For the first part, $$p\{t_0\text{ is a local maximum for }B\}=p\{\exists \delta>0\mid \forall t: |t-t_0|<\delta, B_t\leq B_{t_0}\}$$
So I define $\{S_t=B_t-B_{t_0}\}_{t>0}$ which is also a Brownian. Then, I have to show that $$p\{\exists \delta>0\mid \forall t, |t|<\delta, S_t\leq 0 \}$$ but it doesn't really help. Any idea?

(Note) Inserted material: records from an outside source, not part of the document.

DFT results

Calculations on substitutional O on the C site (OC) (site 2 of 3) in Hf2Ta3C5 (hafnium tantalum carbide) (space group R-3m, #166) (doped with 20% oxygen) with DFT-LDA yield a density of states within about 0.4 eV of the Fermi energy of 0.363 states/eV per atom.
Calculations on substitutional Sn on the vanadium site (Sn_{V}) in SbSe4V (space group P-6m2, #187) (at a (0001) biaxial strain of +2% (ordered structure's axes), site fraction 1/4) with GGA-PBE yield a density of states within about 0.4 eV of the Fermi energy of 0.543 states/eV per atom, a DOS spin polarization near E_F of 13.54 % and a maximum site-projected spin moment of 1.526 μ_B.
Calculations on substitutional Zr on the Hf site (ZrHf) in D023 Al3Hf (doped with 25% zirconium) with rSCAN yield a density of states within about 0.4 eV of the Fermi energy of 0.272 states/eV per atom.
With r²SCAN, we obtain for the neutral Ni vacancy (VNi) in Co-Ni compound CoNi (space group R-3m, #166) (32-atom host supercell) a density of states within about 0.4 eV of the Fermi energy of 1.015 states/eV per atom, a DOS spin polarization near E_F of -75.22 %, a net magnetic moment of the simulation cell (spin only) of 40.17 μ_B and a maximum site-projected spin moment of 1.950 μ_B.
Calculations on P substituting for As in NiAsSe (space group P213) (1 in 8) with r²SCAN yield a density of states within about 0.4 eV of the Fermi energy of 0.482 states/eV per atom.
With GGA-PBEsol, we obtain for PdTe2 (palladium telluride) (space group P-3m1, #164) (biaxially strained by +0.8% in the (0001) plane) a density of states within about 0.4 eV of the Fermi energy of 0.430 states/eV per atom.
Calculations on substitutional Cd on the Sn site (CdSn) (5-fold site) in Na-Sn compound NaSn5 (space group P-42_1m, #113) (doped with 10% cadmium) with DFT-LDA yield a density of states within about 0.4 eV of the Fermi energy of 0.452 states/eV per atom.
Calculations on MgBi (space group P-6m2) (under +1% of biaxial strain in the (0001) plane) with GGA-PBE yield a density of states within about 0.4 eV of the Fermi energy of 0.507 states/eV per atom.
Calculations on Ti2TaPd3Ge3 (titanium tantalum palladium germanide) (space group Amm2, #38) with r²SCAN yield a density of states within about 0.4 eV of the Fermi energy of 0.524 states/eV per atom.
Calculations on Se5Te3 (space group Pm-3m, #221) with LAK yield a density of states within about 0.4 eV of the Fermi energy of 0.557 states/eV per atom.
Calculations on Zr2CN (space group R-3m) with PBE+SOC yield a density of states within about 0.4 eV of the Fermi energy of 0.254 states/eV per atom.
Calculations on a neutral Ge interstitial in Ge7C (space group P-3m1) (48-atom cell) with GGA-PBE yield a density of states within about 0.4 eV of the Fermi energy of 0.145 states/eV per atom.
With optB88-vdW, we obtain for θ-Al2Cu (space group I4/mcm, #140) a density of states within about 0.4 eV of the Fermi energy of 0.350 states/eV per atom.
Calculations on a neutral Te-on-Pt antisite defect (TePt) in PtTe2 (platinum telluride) (space group P-3m1, #164) (27-atom host supercell) with r²SCAN+D3(BJ) yield a density of states within about 0.4 eV of the Fermi energy of 0.399 states/eV per atom.
Calculations on substitutional P on the C site (PC) in TiC (titanium carbide) (space group P6_3/mmc, #194) (substitution level 1/16) with optB88-vdW yield a density of states within about 0.4 eV of the Fermi energy of 0.194 states/eV per atom.
With TPSS, we obtain for a neutral Nb-on-Ta antisite defect (NbTa) in ordered Ta0.25Nb0.75N (space group Pmm2, #25) (32-atom host supercell) a density of states within about 0.4 eV of the Fermi energy of 0.199 states/eV per atom.
Calculations on the Fe-Au compound Fe3Au5 (space group P2/m, #10) with GGA-PBEsol yield a density of states within about 0.4 eV of the Fermi energy of 0.718 states/eV per atom, a DOS spin polarization near E_F of -61.93 % and a maximum site-projected spin moment of 2.945 μ_B.
With DFT-LDA, we obtain for the Li-Pt-Pd-Ga compound Li4PtPdGa2 (space group R3m, #160) a density of states within about 0.4 eV of the Fermi energy of 0.328 states/eV per atom.
Calculations on ZrTi2N3 (space group P-3m1) with revPBE yield a density of states within about 0.4 eV of the Fermi energy of 0.378 states/eV per atom.
With DFT-LDA, we obtain for substitutional Sb on the P site (SbP) in MoP (molybdenum phosphide) (space group P3m1, #156) (substitution level 1/18) a density of states within about 0.4 eV of the Fermi energy of 0.392 states/eV per atom.
With r²SCAN, we obtain for Sn4S5Te3 (space group Cm) a density of states within about 0.4 eV of the Fermi energy of 0.202 states/eV per atom.
Calculations on Ca substituting for Ba in Ba3N (space group P63/mcm) (5.56% Ca) with PBE+D4 yield a density of states within about 0.4 eV of the Fermi energy of 0.879 states/eV per atom.
With GGA-PBE, we obtain for Mg6GaSb (space group Pmm2) a density of states within about 0.4 eV of the Fermi energy of 0.425 states/eV per atom.
With GGA-PBEsol, we obtain for the neutral Cu vacancy (VCu) (5-fold site) in Ba-Cu-Ga compound BaCu3Ga4 (space group P4/mmm, #123) (32-atom host supercell) a density of states within about 0.4 eV of the Fermi energy of 0.428 states/eV per atom.
Calculations on PtSeTe (space group P3m1) with r²SCAN+D3(BJ) yield a density of states within about 0.4 eV of the Fermi energy of 0.280 states/eV per atom.
With GGA-PBE, we obtain for substitutional Cd on the Sn site (CdSn) (site 2 of 2) in Ag-Zn-Sn compound Ag3Zn3Sn2 (space group Pmm2, #25) (substitution level 1/8) a density of states within about 0.4 eV of the Fermi energy of 0.313 states/eV per atom.
With DFT-LDA, we obtain for the neutral W vacancy (Vac_{W}) in S2Se2VW (space group P-6m2, #187) (24-atom host supercell) (remark: doubtful: the average over energy may be far from the value at the Fermi level itself, and can even change the other way) a density of states within about 0.4 eV of the Fermi energy of 0.696 states/eV per atom.
Calculations on A15 GaNb3 with GGA-PBE yield a density of states within about 0.4 eV of the Fermi energy of 1.257 states/eV per atom.
Calculations on a neutral interstitial O atom (O_{i}) in CN2Nb2W (space group P3m1, #156) (24-atom host supercell) with GGA-PBEsol yield a density of states within about 0.4 eV of the Fermi energy of 0.193 states/eV per atom.
With GGA-PBE, we obtain for C substituting for Si (next to 1 Co, 6 Ni and 6 Si) in CoNi3Si4 (space group R3) (1 in 16) a density of states within about 0.4 eV of the Fermi energy of 0.360 states/eV per atom.
Calculations on MoReS2Te2 (space group Imm2, #44) with GGA-PBEsol yield a density of states within about 0.4 eV of the Fermi energy of 0.388 states/eV per atom.
With r²SCAN, we obtain for substitutional Ti on the Nb site (TiNb) in NbS4Sb (space group P-6m2, #187) (substitution level 1/4) a density of states within about 0.4 eV of the Fermi energy of 0.403 states/eV per atom, a DOS spin polarization near E_F of 5.40 %, a net magnetic moment of the simulation cell (spin only) of 2.373 μ_B and a maximum site-projected spin moment of 0.430 μ_B.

For fixed $t_0 \geq 0$, we have
$$\{\omega; t_0 \, \text{is not a local maximum for $t \mapsto B_t(\omega)$}\} \supseteq \{\omega; \forall \delta>0 \exists t \in [t_0,t_0+\delta]: B_{t}(\omega)>B_{t_0}(\omega)\}.$$
If we set $W_s := B_{s+t_0}-B_{t_0}$, $s \geq 0$, then we can rewrite this as
$$\begin{align*} \{\omega; t_0 \, \text{is not a local maximum for $t \mapsto B_t(\omega)$}\} &\supseteq \{\omega; \forall \delta >0 \exists s \in [0,\delta]: W_s(\omega)>0\} \\ &= \bigcap_{k \in \mathbb{N}} \{\omega; \exists s \in [0,1/k]: W_s(\omega)>0\}. \end{align*}$$
The assertion follows if we can show that
$$\mathbb{P}(\exists s \in [0,1/k]: W_s>0) =1 \tag{1}$$
for all $k \in \mathbb{N}$. It is well-known that
$$M_t := \sup_{s \in [0,t]} W_s \sim |W_t|$$
for any Brownian motion $(W_t)_{t \geq 0}$ (this is e.g. a consequence of the reflection principle). Therefore,
$$\mathbb{P}(\exists s \in [0,1/k]: W_s>0)= \mathbb{P}(M_{1/k}>0) = \mathbb{P}(|B_{1/k}|>0) = 1,$$
and this proves $(1)$.